Yesterday was the day of “the hike” and by “the hike” I mean the one that Lars REALLY wanted to do and was going to take us all day.  Its cool, though–I actually had a semi decent time.  It was a loop trail near Waimea Canyon that gets out towards some really fantastic view points along the coast.  You take one trail down about 3.8 miles, hike along the cliffs for 2 miles, and then go back up another trail for 3.1 miles which dumps you on the road about 2 miles upstream from where you parked your car.  When Lars GPS’d it all out, it looks like we did about 12 miles overall.  

Most memorable part of the hike–well, obviously the views from Lolo Point.  From every angle, this gave a beautiful canyon new and different views  Also, there was one section of the trail where a small sign said “washed out trail ahead, proceed with caution”.  I didn’t think much about it but was certainly cautious as I was crossing it–it was loose dirt at an decline against a cliff…there was a drop off to our left but we couldn’t really see it behind where the loose dirt just kind of fell out of view.  After we got around the corner, Lars said “that was the craziest piece of trail I’ve ever done”.  Apparently if you took a misstep you would have just fallen to your death.  I’m pretty sure I’m glad he told me that AFTER I crossed that section of the trail. 

My true fear came when we were in 5 foot tall grass and kept hearing a blood-hungry goat bleeting nearby.  I expected him to launch an all-out sneak goat attack at any moment so I was on my guard.  Lars was just laughing at me. 

We made it back to the car around 4:30pm, drove back down Waimea Canyon, and treated ourselves to expensive, albeit good, Pizza for dinner. 

Today is our last day in Kauai.  We’re off to a beach in Hanalei that we saw near the lava pools that looked…dare I say it…awesome.  

 

Kauai Day 5 (The Day of Nothingness)

Saturday, October 11th, 2008

I don’t have much to report on today.  We went to Wal-Mart in Lihue to pick up a couple of toiletry items and then came back to the hotel to go to the beach.  We just went to the beach right outside our hotel but the waves weren’t really crashing in very convenient locations–either 1/4 mile off shore and near, what appeared to be, jagged rocks…or right onto the beach.   I mostly just stayed on the beach but Lars seemed determined to catch a wave and kept paddling back and forth along the beach trying to find the perfect spot.  At one point, I looked up and he was the farthest one out and I frantically waved my arms like a mad women trying to catch his attention.  I’m not an expert on rip currents or waves or sharks but it just seems like maybe he shouldn’t have been out that far by himself.  God I am neurotic…but worrying about Lars killing himself seems to be a daily routine. 

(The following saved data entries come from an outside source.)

Relaxed structures: BP

In BP, one B atom in 36 was replaced by Zn, Sn or Hg. All runs used one cell of 72 atoms, in which the atoms and the lattice relaxed.

Zn substituting for B in BP (P63mc), 1 in 36, relaxed in r2SCAN:
{"group": "P3m1", "cell": {"a": 9.616, "c": 10.658}, "sites": [["B", "1a", 0, 0, 0.5021], ["B", "1b", "1/3", "2/3", 0.0004], ["B", "1b", "1/3", "2/3", 0.5002], ["B", "1c", "2/3", "1/3", 0.4994], ["B", "1c", "2/3", "1/3", 0.9994], ["B", "3d", 0.1109, 0.5554, 0.7505], ["B", "3d", 0.111, 0.5555, 0.25], ["B", "3d", 0.1121, 0.2242, 0.2558], ["B", "3d", 0.1135, 0.2271, 0.7465], ["B", "3d", 0.4443, 0.2222, 0.75], ["B", "3d", 0.4445, 0.2222, 0.2491], ["B", "6e", 0.0007, 0.3359, 0.0001], ["B", "6e", 0.3349, 0.0006, 0.5002], ["P", "1a", 0, 0, 0.2057], ["P", "1a", 0, 0, 0.6882], ["P", "1b", "1/3", "2/3", 0.187], ["P", "1b", "1/3", "2/3", 0.6873], ["P", "1c", "2/3", "1/3", 0.1861], ["P", "1c", "2/3", "1/3", 0.6867], ["P", "3d", 0.1104, 0.5552, 0.9373], ["P", "3d", 0.1112, 0.5556, 0.4366], ["P", "3d", 0.1123, 0.2245, 0.4403], ["P", "3d", 0.1222, 0.2444, 0.9285], ["P", "3d", 0.4439, 0.2219, 0.9367], ["P", "3d", 0.4446, 0.2223, 0.4361], ["P", "6e", 0.0006, 0.3329, 0.1872], ["P", "6e", 0.3351, 0.0006, 0.6855], ["Zn", "1a", 0, 0, 0.0028]]}

Zn substituting for B in BP (P63mc), 1 in 36, relaxed in PBEsol:
{"group": "P3m1", "cell": {"a": 9.578, "c": 10.616}, "sites": [["B", "1a", 0, 0, 0.5019], ["B", "1b", "1/3", "2/3", 0.0005], ["B", "1b", "1/3", "2/3", 0.5003], ["B", "1c", "2/3", "1/3", 0.4995], ["B", "1c", "2/3", "1/3", 0.9994], ["B", "3d", 0.1109, 0.5555, 0.7507], ["B", "3d", 0.111, 0.5555, 0.2499], ["B", "3d", 0.1123, 0.2245, 0.2559], ["B", "3d", 0.1134, 0.2269, 0.7461], ["B", "3d", 0.4443, 0.2222, 0.7501], ["B", "3d", 0.4445, 0.2222, 0.2492], ["B", "6e", 0.0005, 0.3358, 0.0003], ["B", "6e", 0.3351, 0.0007, 0.5002], ["P", "1a", 0, 0, 0.2063], ["P", "1a", 0, 0, 0.6881], ["P", "1b", "1/3", "2/3", 0.187], ["P", "1b", "1/3", "2/3", 0.6873], ["P", "1c", "2/3", "1/3", 0.186], ["P", "1c", "2/3", "1/3", 0.6867], ["P", "3d", 0.1104, 0.5552, 0.9374], ["P", "3d", 0.1113, 0.5556, 0.4365], ["P", "3d", 0.1123, 0.2246, 0.4405], ["P", "3d", 0.1225, 0.245, 0.9281], ["P", "3d", 0.4439, 0.2219, 0.9367], ["P", "3d", 0.4446, 0.2223, 0.436], ["P", "6e", 0.0006, 0.3329, 0.1872], ["P", "6e", 0.3352, 0.0006, 0.6855], ["Zn", "1a", 0, 0, 0.0028]]}

Zn substituting for B in BP (P63mc), 1 in 36, relaxed in r2SCAN+D3(BJ):
{"group": "P3m1", "cell": {"a": 9.575, "c": 10.615}, "sites": [["B", "1a", 0, 0, 0.5021], ["B", "1b", "1/3", "2/3", 0.0005], ["B", "1b", "1/3", "2/3", 0.5003], ["B", "1c", "2/3", "1/3", 0.4994], ["B", "1c", "2/3", "1/3", 0.9994], ["B", "3d", 0.1109, 0.5554, 0.7506], ["B", "3d", 0.111, 0.5555, 0.25], ["B", "3d", 0.1122, 0.2243, 0.2559], ["B", "3d", 0.1135, 0.227, 0.7464], ["B", "3d", 0.4443, 0.2221, 0.75], ["B", "3d", 0.4445, 0.2222, 0.2492], ["B", "6e", 0.0006, 0.3359, 0.0002], ["B", "6e", 0.335, 0.0007, 0.5002], ["P", "1a", 0, 0, 0.2058], ["P", "1a", 0, 0, 0.6882], ["P", "1b", "1/3", "2/3", 0.187], ["P", "1b", "1/3", "2/3", 0.6873], ["P", "1c", "2/3", "1/3", 0.1861], ["P", "1c", "2/3", "1/3", 0.6867], ["P", "3d", 0.1104, 0.5552, 0.9373], ["P", "3d", 0.1112, 0.5556, 0.4365], ["P", "3d", 0.1123, 0.2245, 0.4403], ["P", "3d", 0.1222, 0.2444, 0.9284], ["P", "3d", 0.4439, 0.2219, 0.9367], ["P", "3d", 0.4446, 0.2223, 0.436], ["P", "6e", 0.0006, 0.3329, 0.1871], ["P", "6e", 0.3351, 0.0006, 0.6855], ["Zn", "1a", 0, 0, 0.0029]]}

Zn substituting for B in BP (P63mc), 1 in 36, relaxed in HSE06:
{"group": "P3m1", "cell": {"a": 9.59, "c": 10.628}, "sites": [["B", "1a", 0, 0, 0.5019], ["B", "1b", "1/3", "2/3", 0.0005], ["B", "1b", "1/3", "2/3", 0.5001], ["B", "1c", "2/3", "1/3", 0.4993], ["B", "1c", "2/3", "1/3", 0.9994], ["B", "3d", 0.1109, 0.5554, 0.7506], ["B", "3d", 0.111, 0.5555, 0.2499], ["B", "3d", 0.1122, 0.2245, 0.2561], ["B", "3d", 0.1136, 0.2271, 0.746], ["B", "3d", 0.4443, 0.2222, 0.75], ["B", "3d", 0.4445, 0.2222, 0.2491], ["B", "6e", 0.0005, 0.3359, 0.0003], ["B", "6e", 0.3351, 0.0007, 0.5001], ["P", "1a", 0, 0, 0.207], ["P", "1a", 0, 0, 0.6883], ["P", "1b", "1/3", "2/3", 0.1871], ["P", "1b", "1/3", "2/3", 0.6873], ["P", "1c", "2/3", "1/3", 0.1861], ["P", "1c", "2/3", "1/3", 0.6867], ["P", "3d", 0.1104, 0.5552, 0.9373], ["P", "3d", 0.1112, 0.5556, 0.4366], ["P", "3d", 0.1123, 0.2246, 0.4406], ["P", "3d", 0.123, 0.2459, 0.9278], ["P", "3d", 0.4439, 0.222, 0.9367], ["P", "3d", 0.4446, 0.2223, 0.4361], ["P", "6e", 0.0007, 0.3329, 0.1873], ["P", "6e", 0.3352, 0.0006, 0.6854], ["Zn", "1a", 0, 0, 0.0031]]}

Sn substituting for B in BP (P63mc), 1 in 36, relaxed in r2SCAN:
{"group": "P3m1", "cell": {"a": 9.664, "c": 10.66}, "sites": [["B", "1a", 0, 0, 0.5016], ["B", "1b", "1/3", "2/3", 0.0003], ["B", "1b", "1/3", "2/3", 0.5004], ["B", "1c", "2/3", "1/3", 0.4992], ["B", "1c", "2/3", "1/3", 0.9992], ["B", "3d", 0.1109, 0.5554, 0.7502], ["B", "3d", 0.1117, 0.5559, 0.2502], ["B", "3d", 0.1138, 0.2275, 0.2571], ["B", "3d", 0.1141, 0.2282, 0.7432], ["B", "3d", 0.4443, 0.2221, 0.7493], ["B", "3d", 0.4448, 0.2224, 0.2491], ["B", "6e", 0.3357, 0.0008, 0.4998], ["B", "6e", 0.3386, 0.0002, 0.0003], ["P", "1a", 0, 0, 0.2205], ["P", "1a", 0, 0, 0.6887], ["P", "1b", "1/3", "2/3", 0.1872], ["P", "1b", "1/3", "2/3", 0.6879], ["P", "1c", "2/3", "1/3", 0.1861], ["P", "1c", "2/3", "1/3", 0.6866], ["P", "3d", 0.11, 0.555, 0.9378], ["P", "3d", 0.1116, 0.5558, 0.4368], ["P", "3d", 0.1129, 0.2259, 0.4421], ["P", "3d", 0.1306, 0.2612, 0.9249], ["P", "3d", 0.4443, 0.2222, 0.9363], ["P", "3d", 0.4448, 0.2224, 0.4362], ["P", "6e", 0.0003, 0.3337, 0.1878], ["P", "6e", 0.3361, 0.001, 0.6849], ["Sn", "1a", 0, 0, 0.0014]]}

Sn substituting for B in BP (P63mc), 1 in 36, relaxed in PBEsol:
{"group": "P3m1", "cell": {"a": 9.626, "c": 10.615}, "sites": [["B", "1a", 0, 0, 0.5013], ["B", "1b", "1/3", "2/3", 0.0003], ["B", "1b", "1/3", "2/3", 0.5005], ["B", "1c", "2/3", "1/3", 0.4992], ["B", "1c", "2/3", "1/3", 0.9992], ["B", "3d", 0.111, 0.5555, 0.7504], ["B", "3d", 0.1117, 0.5559, 0.2501], ["B", "3d", 0.1139, 0.2279, 0.7427], ["B", "3d", 0.1139, 0.2279, 0.2572], ["B", "3d", 0.4443, 0.2221, 0.7494], ["B", "3d", 0.4448, 0.2224, 0.2491], ["B", "6e", 0.3359, 0.001, 0.4998], ["B", "6e", 0.3387, 0.0006, 0.0005], ["P", "1a", 0, 0, 0.222], ["P", "1a", 0, 0, 0.6886], ["P", "1b", "1/3", "2/3", 0.1871], ["P", "1b", "1/3", "2/3", 0.688], ["P", "1c", "2/3", "1/3", 0.186], ["P", "1c", "2/3", "1/3", 0.6867], ["P", "3d", 0.11, 0.555, 0.9379], ["P", "3d", 0.1117, 0.5558, 0.4367], ["P", "3d", 0.113, 0.226, 0.4423], ["P", "3d", 0.1313, 0.2625, 0.9242], ["P", "3d", 0.4443, 0.2222, 0.9363], ["P", "3d", 0.4448, 0.2224, 0.4362], ["P", "6e", 0.0003, 0.3336, 0.1878], ["P", "6e", 0.3363, 0.0011, 0.6849], ["Sn", "1a", 0, 0, 0.0016]]}

Sn substituting for B in BP (P63mc), 1 in 36, relaxed in r2SCAN+D3(BJ):
{"group": "P3m1", "cell": {"a": 9.623, "c": 10.617}, "sites": [["B", "1a", 0, 0, 0.5016], ["B", "1b", "1/3", "2/3", 0.0003], ["B", "1b", "1/3", "2/3", 0.5004], ["B", "1c", "2/3", "1/3", 0.4992], ["B", "1c", "2/3", "1/3", 0.9992], ["B", "3d", 0.1109, 0.5554, 0.7503], ["B", "3d", 0.1117, 0.5559, 0.2502], ["B", "3d", 0.1138, 0.2276, 0.2572], ["B", "3d", 0.114, 0.2281, 0.7431], ["B", "3d", 0.4443, 0.2221, 0.7494], ["B", "3d", 0.4448, 0.2224, 0.2491], ["B", "6e", 0.3357, 0.0009, 0.4998], ["B", "6e", 0.3387, 0.0004, 0.0003], ["P", "1a", 0, 0, 0.2208], ["P", "1a", 0, 0, 0.6887], ["P", "1b", "1/3", "2/3", 0.1871], ["P", "1b", "1/3", "2/3", 0.6879], ["P", "1c", "2/3", "1/3", 0.186], ["P", "1c", "2/3", "1/3", 0.6866], ["P", "3d", 0.11, 0.555, 0.9378], ["P", "3d", 0.1116, 0.5558, 0.4368], ["P", "3d", 0.1129, 0.2259, 0.4421], ["P", "3d", 0.1307, 0.2615, 0.9247], ["P", "3d", 0.4443, 0.2222, 0.9363], ["P", "3d", 0.4448, 0.2224, 0.4362], ["P", "6e", 0.0003, 0.3337, 0.1878], ["P", "6e", 0.3361, 0.001, 0.6849], ["Sn", "1a", 0, 0, 0.0014]]}

Sn substituting for B in BP (P63mc), 1 in 36, relaxed in HSE06:
{"group": "P3m1", "cell": {"a": 9.638, "c": 10.623}, "sites": [["B", "1a", 0, 0, 0.5014], ["B", "1b", "1/3", "2/3", 0.0003], ["B", "1b", "1/3", "2/3", 0.5004], ["B", "1c", "2/3", "1/3", 0.4991], ["B", "1c", "2/3", "1/3", 0.9991], ["B", "3d", 0.1111, 0.5555, 0.7503], ["B", "3d", 0.1118, 0.5559, 0.2501], ["B", "3d", 0.1139, 0.2277, 0.2571], ["B", "3d", 0.1141, 0.2282, 0.7429], ["B", "3d", 0.4443, 0.2221, 0.7493], ["B", "3d", 0.4448, 0.2224, 0.249], ["B", "6e", 0.3358, 0.0009, 0.4998], ["B", "6e", 0.3387, 0.0004, 0.0003], ["P", "1a", 0, 0, 0.2209], ["P", "1a", 0, 0, 0.6887], ["P", "1b", "1/3", "2/3", 0.1873], ["P", "1b", "1/3", "2/3", 0.688], ["P", "1c", "2/3", "1/3", 0.1861], ["P", "1c", "2/3", "1/3", 0.6867], ["P", "3d", 0.1103, 0.5551, 0.9379], ["P", "3d", 0.1117, 0.5558, 0.4368], ["P", "3d", 0.113, 0.226, 0.4422], ["P", "3d", 0.1308, 0.2617, 0.9247], ["P", "3d", 0.4443, 0.2221, 0.9364], ["P", "3d", 0.4448, 0.2224, 0.4363], ["P", "6e", 0.0003, 0.3336, 0.1879], ["P", "6e", 0.3362, 0.001, 0.685], ["Sn", "1a", 0, 0, 0.0013]]}

Hg substituting for B in BP (P63mc), 1 in 36, relaxed in r2SCAN:
{"group": "P3m1", "cell": {"a": 9.641, "c": 10.698}, "sites": [["B", "1a", 0, 0, 0.5027], ["B", "1b", "1/3", "2/3", 0.0006], ["B", "1b", "1/3", "2/3", 0.5001], ["B", "1c", "2/3", "1/3", 0.499], ["B", "1c", "2/3", "1/3", 0.999], ["B", "3d", 0.1107, 0.5553, 0.7504], ["B", "3d", 0.111, 0.5555, 0.2498], ["B", "3d", 0.113, 0.226, 0.2586], ["B", "3d", 0.1144, 0.2287, 0.7441], ["B", "3d", 0.4443, 0.2221, 0.7497], ["B", "3d", 0.4445, 0.2223, 0.2487], ["B", "6e", 0.0006, 0.3367, 0], ["B", "6e", 0.3358, 0.0009, 0.5002], ["Hg", "1a", 0, 0, 0.0063], ["P", "1a", 0, 0, 0.2191], ["P", "1a", 0, 0, 0.6884], ["P", "1b", "1/3", "2/3", 0.1871], ["P", "1b", "1/3", "2/3", 0.6874], ["P", "1c", "2/3", "1/3", 0.1857], ["P", "1c", "2/3", "1/3", 0.6865], ["P", "3d", 0.11, 0.555, 0.9376], ["P", "3d", 0.1113, 0.5556, 0.4364], ["P", "3d", 0.113, 0.226, 0.4422], ["P", "3d", 0.129, 0.258, 0.9235], ["P", "3d", 0.4438, 0.2219, 0.9364], ["P", "3d", 0.4447, 0.2223, 0.4357], ["P", "6e", 0.0008, 0.3329, 0.1874], ["P", "6e", 0.336, 0.0009, 0.6847]]}

Hg substituting for B in BP (P63mc), 1 in 36, relaxed in PBEsol:
{"group": "P3m1", "cell": {"a": 9.602, "c": 10.653}, "sites": [["B", "1a", 0, 0, 0.5023], ["B", "1b", "1/3", "2/3", 0.0007], ["B", "1b", "1/3", "2/3", 0.5003], ["B", "1c", "2/3", "1/3", 0.4991], ["B", "1c", "2/3", "1/3", 0.9991], ["B", "3d", 0.1108, 0.5554, 0.7507], ["B", "3d", 0.111, 0.5555, 0.2498], ["B", "3d", 0.1132, 0.2264, 0.2586], ["B", "3d", 0.1142, 0.2283, 0.7435], ["B", "3d", 0.4443, 0.2222, 0.7499], ["B", "3d", 0.4446, 0.2223, 0.2487], ["B", "6e", 0.0003, 0.3364, 0.0003], ["B", "6e", 0.336, 0.0011, 0.5001], ["Hg", "1a", 0, 0, 0.006], ["P", "1a", 0, 0, 0.2197], ["P", "1a", 0, 0, 0.6882], ["P", "1b", "1/3", "2/3", 0.1871], ["P", "1b", "1/3", "2/3", 0.6875], ["P", "1c", "2/3", "1/3", 0.1857], ["P", "1c", "2/3", "1/3", 0.6865], ["P", "3d", 0.11, 0.555, 0.9377], ["P", "3d", 0.1113, 0.5557, 0.4363], ["P", "3d", 0.113, 0.226, 0.4424], ["P", "3d", 0.1294, 0.2589, 0.923], ["P", "3d", 0.4438, 0.2219, 0.9364], ["P", "3d", 0.4447, 0.2224, 0.4356], ["P", "6e", 0.0008, 0.3328, 0.1874], ["P", "6e", 0.3362, 0.001, 0.6847]]}

Hg substituting for B in BP (P63mc), 1 in 36, relaxed in r2SCAN+D3(BJ):
{"group": "P3m1", "cell": {"a": 9.6, "c": 10.655}, "sites": [["B", "1a", 0, 0, 0.5027], ["B", "1b", "1/3", "2/3", 0.0006], ["B", "1b", "1/3", "2/3", 0.5002], ["B", "1c", "2/3", "1/3", 0.499], ["B", "1c", "2/3", "1/3", 0.999], ["B", "3d", 0.1107, 0.5553, 0.7505], ["B", "3d", 0.111, 0.5555, 0.2498], ["B", "3d", 0.1131, 0.2262, 0.2587], ["B", "3d", 0.1143, 0.2286, 0.7439], ["B", "3d", 0.4443, 0.2221, 0.7498], ["B", "3d", 0.4446, 0.2223, 0.2487], ["B", "6e", 0.0005, 0.3366, 0.0001], ["B", "6e", 0.3359, 0.001, 0.5002], ["Hg", "1a", 0, 0, 0.0063], ["P", "1a", 0, 0, 0.2193], ["P", "1a", 0, 0, 0.6884], ["P", "1b", "1/3", "2/3", 0.187], ["P", "1b", "1/3", "2/3", 0.6874], ["P", "1c", "2/3", "1/3", 0.1857], ["P", "1c", "2/3", "1/3", 0.6865], ["P", "3d", 0.11, 0.555, 0.9376], ["P", "3d", 0.1113, 0.5556, 0.4364], ["P", "3d", 0.113, 0.226, 0.4423], ["P", "3d", 0.1291, 0.2582, 0.9233], ["P", "3d", 0.4438, 0.2219, 0.9364], ["P", "3d", 0.4447, 0.2223, 0.4357], ["P", "6e", 0.0008, 0.3329, 0.1874], ["P", "6e", 0.3361, 0.0009, 0.6847]]}

Hg substituting for B in BP (P63mc), 1 in 36, relaxed in HSE06:
{"group": "P3m1", "cell": {"a": 9.614, "c": 10.664}, "sites": [["B", "1a", 0, 0, 0.5024], ["B", "1b", "1/3", "2/3", 0.0006], ["B", "1b", "1/3", "2/3", 0.5001], ["B", "1c", "2/3", "1/3", 0.499], ["B", "1c", "2/3", "1/3", 0.999], ["B", "3d", 0.1108, 0.5554, 0.7505], ["B", "3d", 0.111, 0.5555, 0.2497], ["B", "3d", 0.1131, 0.2262, 0.2587], ["B", "3d", 0.1143, 0.2286, 0.7436], ["B", "3d", 0.4443, 0.2221, 0.7497], ["B", "3d", 0.4445, 0.2223, 0.2487], ["B", "6e", 0.0004, 0.3366, 0.0002], ["B", "6e", 0.3359, 0.0009, 0.5001], ["Hg", "1a", 0, 0, 0.0061], ["P", "1a", 0, 0, 0.2195], ["P", "1a", 0, 0, 0.6885], ["P", "1b", "1/3", "2/3", 0.1871], ["P", "1b", "1/3", "2/3", 0.6874], ["P", "1c", "2/3", "1/3", 0.1858], ["P", "1c", "2/3", "1/3", 0.6865], ["P", "3d", 0.1101, 0.5551, 0.9376], ["P", "3d", 0.1113, 0.5556, 0.4364], ["P", "3d", 0.113, 0.226, 0.4425], ["P", "3d", 0.1293, 0.2586, 0.9232], ["P", "3d", 0.4438, 0.2219, 0.9364], ["P", "3d", 0.4447, 0.2223, 0.4357], ["P", "6e", 0.0009, 0.3328, 0.1875], ["P", "6e", 0.3361, 0.0009, 0.6848]]}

After the beach, Lars decided to go for a hike along the coast.  I stayed back to lounge about and read a book…I would not see Lars again until 7:30pm.  Turns out he parked at a lot about 3 miles away that closed their gates at 6pm…so Lars had to jog back to the hotel.  We’re planning on picking up the car this morning as long as wild goats/pigs/chickens haven’t stolen it.   Well, we better get it because later today we’re taking a helicopter ride and need to find a way to get to the airport!

Kauai Day 4 (The Day of the Death March…er Na Pali Coast Hike)

Friday, October 10th, 2008

Lars and I decided to do the Na Pali Coast yesterday–its, in total, an 11 mile hike to your final destination and most people, obviously, camp on the beach and then hike back the next day. Lars and I got about 5 miles into the hike to a good look-out where you could see both sides of the sea cliffs and then turned around. I think Lars was a little sad about that, but that’s okay–we saw many things on this hike (plus we had little water left!).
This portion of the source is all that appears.